Example of A Well Written Abstract
During the last few weeks I posted information on how to write an effective abstract. Critiquing a real abstract will help illustrate the various suggestions in prior posts. My colleague, Judy Fischer, drafted an abstract for her recent article that could be a text book model for effective abstract writing. The abstract piques my interest and tells me what is covered in the article including her thesis.
Judy Fischer's Abstract:
Through empirical research, this article examines whether judges on the United States courts of appeals are framing their opinions in gender-neutral language. Drawing on multidisciplinary sources, including the work of language scholars, psychologists, framing theorists, and legal professionals, the article explains why gender-neutral language is important and discusses ways of constructing it. The article then presents the results of a study of recent court opinions, compares data from the years 1965 and 2006, and discusses implications of the data. It concludes that courts have made significant progress toward gender neutrality, but it also identifies a need for further improvement, which can be accomplished through shifting both mental and verbal frames toward greater inclusiveness.

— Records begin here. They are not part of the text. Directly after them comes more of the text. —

Relaxed structures from a DFT study of C at the Σ9 (221)[1-10] symmetric tilt grain boundary in fcc Cu

They can include metastable forms and reference structures, such as a clean host or a free molecule. Learned potentials proposed many of the starting structures, and made any amorphous part.

A slab (CCu159), relaxed in r2SCAN with the first 24 atoms held:
160
Lattice="5.0567 7.5851 0 -5.0567 7.5851 0 0 0 36.21" pbc="T T F"
Cu -3.795 8.882 16.549
Cu -1.267 8.882 16.549
Cu 1.262 8.882 16.549
Cu 3.79 8.882 16.549
Cu -2.531 6.708 17.066
Cu -0.002 6.707 17.066
Cu 2.526 6.708 17.066
Cu -0.002 14.293 17.066
Cu -1.267 4.665 17.564
Cu 1.262 4.665 17.564
Cu -1.267 12.25 17.564
Cu 1.262 12.25 17.564
Cu -0.002 0.872 18.65
Cu -2.531 8.457 18.65
Cu -0.002 8.457 18.65
Cu 2.526 8.457 18.65
Cu -1.267 2.915 19.148
Cu 1.262 2.915 19.148
Cu -1.267 10.5 19.148
Cu 1.262 10.5 19.148
Cu -2.531 5.089 19.665
Cu -0.002 5.089 19.665
Cu 2.526 5.089 19.665
Cu -0.002 12.674 19.665
Cu -2.523 6.701 6.482
Cu 0.005 6.701 6.48
Cu 2.533 6.701 6.481
Cu 0.004 14.286 6.481
Cu -1.259 4.63 6.992
Cu 1.269 4.63 6.991
Cu -1.259 12.215 6.992
Cu 1.269 12.215 6.993
Cu 0.005 2.544 7.545
Cu -2.523 10.129 7.545
Cu 0.005 10.129 7.545
Cu 2.533 10.129 7.546
Cu -3.788 8.055 8.108
Cu -1.259 8.055 8.107
Cu 1.269 8.056 8.108
Cu 3.797 8.055 8.108
Cu -2.523 5.918 8.776
Cu 0.005 5.919 8.774
Cu 2.534 5.918 8.775
Cu 0.005 13.504 8.775
Cu -1.26 3.784 9.338
Cu 1.269 3.784 9.338
Cu -1.26 11.369 9.339
Cu 1.268 11.369 9.339
Cu 0.005 1.676 9.927
Cu -2.523 9.261 9.928
Cu 0.004 9.261 9.928
Cu 2.533 9.261 9.928
Cu -3.789 7.175 10.537
Cu -1.26 7.175 10.537
Cu 1.268 7.175 10.537
Cu 3.796 7.175 10.537
Cu -2.526 5.055 11.122
Cu 0.002 5.055 11.12
Cu 2.531 5.055 11.122
Cu 0.002 12.64 11.122
Cu -1.262 2.941 11.71
Cu 1.266 2.941 11.711
Cu -1.262 10.526 11.712
Cu 1.266 10.525 11.712
Cu 0.002 0.848 12.33
Cu -2.526 8.433 12.33
Cu 0.002 8.433 12.331
Cu 2.53 8.433 12.33
Cu -3.79 6.33 12.912
Cu -1.261 6.33 12.912
Cu 1.266 6.33 12.91
Cu 3.795 6.33 12.912
Cu -2.527 4.203 13.487
Cu 0.001 4.203 13.486
Cu 2.529 4.203 13.487
Cu 0.001 11.789 13.487
Cu -1.263 2.109 14.116
Cu 1.266 2.109 14.116
Cu -1.263 9.694 14.118
Cu 1.266 9.694 14.118
Cu 0.001 0.018 14.722
Cu -2.528 7.603 14.721
Cu 0.001 7.603 14.722
Cu 2.528 7.603 14.721
Cu -1.265 5.471 15.247
Cu 1.263 5.471 15.247
Cu -1.265 13.056 15.247
Cu 1.264 13.056 15.247
Cu -0.001 3.353 15.889
Cu -2.53 10.938 15.891
Cu -0.001 10.938 15.89
Cu 2.528 10.938 15.891
Cu -3.795 7.145 20.328
Cu -1.266 7.141 20.315
Cu 1.263 7.143 20.319
Cu 3.791 7.146 20.328
Cu -0.002 1.674 20.971
Cu -2.531 9.259 20.965
Cu -0.001 9.261 20.965
Cu 2.528 9.262 20.967
Cu -1.265 3.808 21.489
Cu 1.26 3.808 21.489
Cu -1.265 11.396 21.488
Cu 1.264 11.398 21.493
Cu -2.529 5.901 22.099
Cu 0 5.9 22.092
Cu 2.527 5.901 22.096
Cu -0.002 13.491 22.1
Cu -3.791 7.993 22.738
Cu -1.265 7.986 22.716
Cu 1.265 7.99 22.723
Cu 3.79 7.996 22.739
Cu -0.001 2.537 23.308
Cu -2.531 10.122 23.288
Cu 0.002 10.124 23.291
Cu 2.531 10.126 23.302
Cu -1.262 4.644 23.88
Cu 1.262 4.641 23.879
Cu -1.264 12.231 23.88
Cu 1.268 12.238 23.888
Cu -2.534 6.731 24.521
Cu 0 6.723 24.505
Cu 2.53 6.725 24.51
Cu -0.004 14.317 24.519
Cu -1.266 8.84 25.057
Cu 1.267 8.842 25.075
Cu -3.792 8.851 25.104
Cu 3.789 8.851 25.104
Cu 0.021 10.983 25.645
Cu -0.005 3.387 25.677
Cu -2.53 10.965 25.652
Cu 2.536 10.98 25.673
Cu 1.279 5.443 26.297
Cu -1.278 5.47 26.295
Cu -1.259 13.032 26.313
Cu 1.249 13.056 26.333
Cu 0.014 7.549 26.859
Cu -5.051 7.591 26.884
Cu -2.52 7.609 26.902
Cu 2.536 7.566 26.874
Cu -1.223 9.727 27.337
Cu -1.267 2.134 27.445
Cu 1.259 2.153 27.448
Cu 1.297 9.704 27.398
Cu -2.553 4.274 28.138
Cu -0.025 4.276 28.104
Cu 2.548 4.194 28.159
Cu -0.042 11.809 28.204
Cu 1.306 6.282 28.669
Cu -3.759 6.396 28.683
Cu -1.265 6.354 28.677
Cu 3.825 6.355 28.653
Cu 0.062 0.871 29.228
Cu 0.086 8.333 29.199
Cu 2.577 8.396 29.224
Cu -2.355 8.719 29.234
C -0.635 10.126 29.158
Cu -1.322 2.909 29.749
Cu 1.138 2.985 29.765
Cu 1.227 10.433 29.759

A slab (CCu160), relaxed in r2SCAN with the first 24 atoms held:
161
Lattice="5.0567 7.5851 0 -5.0567 7.5851 0 0 0 36.21" pbc="T T F"
Cu -3.795 8.882 16.549
Cu -1.267 8.882 16.549
Cu 1.262 8.882 16.549
Cu 3.79 8.882 16.549
Cu -2.531 6.708 17.066
Cu -0.002 6.707 17.066
Cu 2.526 6.708 17.066
Cu -0.002 14.293 17.066
Cu -1.267 4.665 17.564
Cu 1.262 4.665 17.564
Cu -1.267 12.25 17.564
Cu 1.262 12.25 17.564
Cu -0.002 0.872 18.65
Cu -2.531 8.457 18.65
Cu -0.002 8.457 18.65
Cu 2.526 8.457 18.65
Cu -1.267 2.915 19.148
Cu 1.262 2.915 19.148
Cu -1.267 10.5 19.148
Cu 1.262 10.5 19.148
Cu -2.531 5.089 19.665
Cu -0.002 5.089 19.665
Cu 2.526 5.089 19.665
Cu -0.002 12.674 19.665
Cu -2.526 6.7 6.481
Cu 0.003 6.7 6.48
Cu 2.531 6.701 6.482
Cu 0.003 14.286 6.48
Cu -1.261 4.63 6.991
Cu 1.267 4.63 6.992
Cu -1.261 12.215 6.992
Cu 1.267 12.215 6.991
Cu 0.003 2.544 7.545
Cu -2.526 10.129 7.545
Cu 0.003 10.129 7.545
Cu 2.531 10.129 7.545
Cu -3.79 8.055 8.107
Cu -1.261 8.055 8.107
Cu 1.267 8.055 8.107
Cu 3.796 8.055 8.107
Cu -2.525 5.918 8.775
Cu 0.003 5.918 8.774
Cu 2.532 5.918 8.776
Cu 0.003 13.504 8.774
Cu -1.262 3.784 9.338
Cu 1.267 3.784 9.339
Cu -1.262 11.369 9.339
Cu 1.267 11.369 9.338
Cu 0.003 1.676 9.928
Cu -2.526 9.261 9.927
Cu 0.003 9.261 9.928
Cu 2.531 9.261 9.927
Cu -3.791 7.175 10.537
Cu -1.262 7.175 10.537
Cu 1.266 7.175 10.537
Cu 3.795 7.175 10.537
Cu -2.527 5.055 11.122
Cu 0.001 5.055 11.121
Cu 2.529 5.055 11.122
Cu 0.001 12.64 11.121
Cu -1.264 2.941 11.711
Cu 1.265 2.941 11.711
Cu -1.264 10.526 11.711
Cu 1.265 10.526 11.711
Cu 0 0.848 12.332
Cu -2.528 8.433 12.33
Cu 0 8.433 12.33
Cu 2.529 8.433 12.33
Cu -3.792 6.33 12.911
Cu -1.263 6.33 12.911
Cu 1.265 6.33 12.912
Cu 3.794 6.33 12.912
Cu -2.529 4.203 13.487
Cu 0 4.204 13.486
Cu 2.528 4.203 13.488
Cu 0 11.788 13.486
Cu -1.265 2.109 14.118
Cu 1.265 2.109 14.118
Cu -1.264 9.694 14.117
Cu 1.264 9.694 14.117
Cu 0 0.018 14.722
Cu -2.529 7.603 14.721
Cu -0.001 7.603 14.722
Cu 2.528 7.603 14.721
Cu -1.266 5.471 15.247
Cu 1.263 5.471 15.247
Cu -1.266 13.056 15.247
Cu 1.262 13.056 15.247
Cu -0.002 3.353 15.889
Cu -2.529 10.938 15.891
Cu -0.001 10.938 15.89
Cu 2.526 10.938 15.891
Cu -3.795 7.144 20.32
Cu -1.267 7.144 20.325
Cu 1.262 7.144 20.325
Cu 3.79 7.143 20.319
Cu -0.002 1.677 20.966
Cu -2.53 9.261 20.965
Cu -0.002 9.26 20.97
Cu 2.526 9.261 20.965
Cu -1.267 3.809 21.492
Cu 1.262 3.809 21.492
Cu -1.265 11.392 21.49
Cu 1.259 11.392 21.49
Cu -2.533 5.9 22.095
Cu -0.003 5.904 22.096
Cu 2.528 5.9 22.096
Cu -0.003 13.488 22.095
Cu -3.794 7.995 22.723
Cu -1.269 7.996 22.73
Cu 1.265 7.996 22.731
Cu 3.79 7.995 22.722
Cu -0.002 2.533 23.302
Cu -2.529 10.12 23.301
Cu -0.001 10.119 23.311
Cu 2.525 10.12 23.3
Cu -1.27 4.642 23.883
Cu 1.264 4.642 23.882
Cu -1.264 12.222 23.878
Cu 1.26 12.223 23.878
Cu -2.529 6.734 24.5
Cu -0.002 6.734 24.503
Cu 2.525 6.733 24.5
Cu -0.002 14.321 24.499
Cu -3.793 8.842 25.093
Cu -1.268 8.841 25.102
Cu 1.263 8.841 25.102
Cu 3.788 8.842 25.094
Cu -0.002 3.386 25.656
Cu -2.529 10.959 25.676
Cu -0.002 10.963 25.678
Cu 2.525 10.959 25.676
Cu -1.266 5.468 26.286
Cu 1.263 5.468 26.286
Cu -1.27 13.052 26.268
Cu 1.268 13.053 26.267
Cu -2.537 7.577 26.887
Cu -0.002 7.567 26.883
Cu 2.532 7.577 26.888
Cu -0.002 15.131 26.88
Cu -1.27 2.12 27.443
Cu 1.267 2.121 27.442
Cu -1.264 9.7 27.444
Cu 1.263 9.701 27.444
Cu -2.568 4.268 28.096
Cu -0.001 4.312 28.135
Cu 2.566 4.268 28.095
Cu -0.001 11.85 28.075
Cu -3.788 6.311 28.686
Cu -1.278 6.341 28.667
Cu 1.275 6.341 28.668
Cu 3.786 6.309 28.686
C 0 2.567 28.954
Cu -0.001 8.401 29.231
Cu -0.002 0.71 29.288
Cu -2.488 8.406 29.258
Cu 2.486 8.405 29.259
Cu -1.189 10.499 29.744
Cu 1.188 10.496 29.743
Cu -1.524 3.001 29.911
Cu 1.523 3.003 29.91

- Does the abstract include all the necessary information? Yes the reader can identify:
- Objective: To determine if courts frame opinions in gender neutral language
- Methods: Empirical research using a study of recent court opinions
- Results Courts have made significant progress toward gender neutrality
- Conclusions/Recommendations: Further improvement is needed and can be accomplished through shifting both mental and verbal frames.
- Does the abstract tell me how it fits into existing literature? Yes it explains that she will draw from multidisciplinary sources, including the work of language scholars, psychologists, framing theorists and legal professionals.
- Is the abstract written clearly and concisely? Yes. The abstract contains no throat clearing words, clutter, "there is" constructions or the passive voice. Professor Fischer uses strong verbs almost exclusively (avoiding the "verb to be") to make her points (examines, explains, presents, discusses, concludes, identifies). The abstract contains slightly over 100 words making the point that useful, interesting abstracts can be accomplished with brevity. The only suggestion I have is to add a sentence which explains why gender-neutral language is important instead of merely foreshadowing this with the abstract. I think specifically including this information in the abstract will help show readers why they should care about the issue and want to download her article.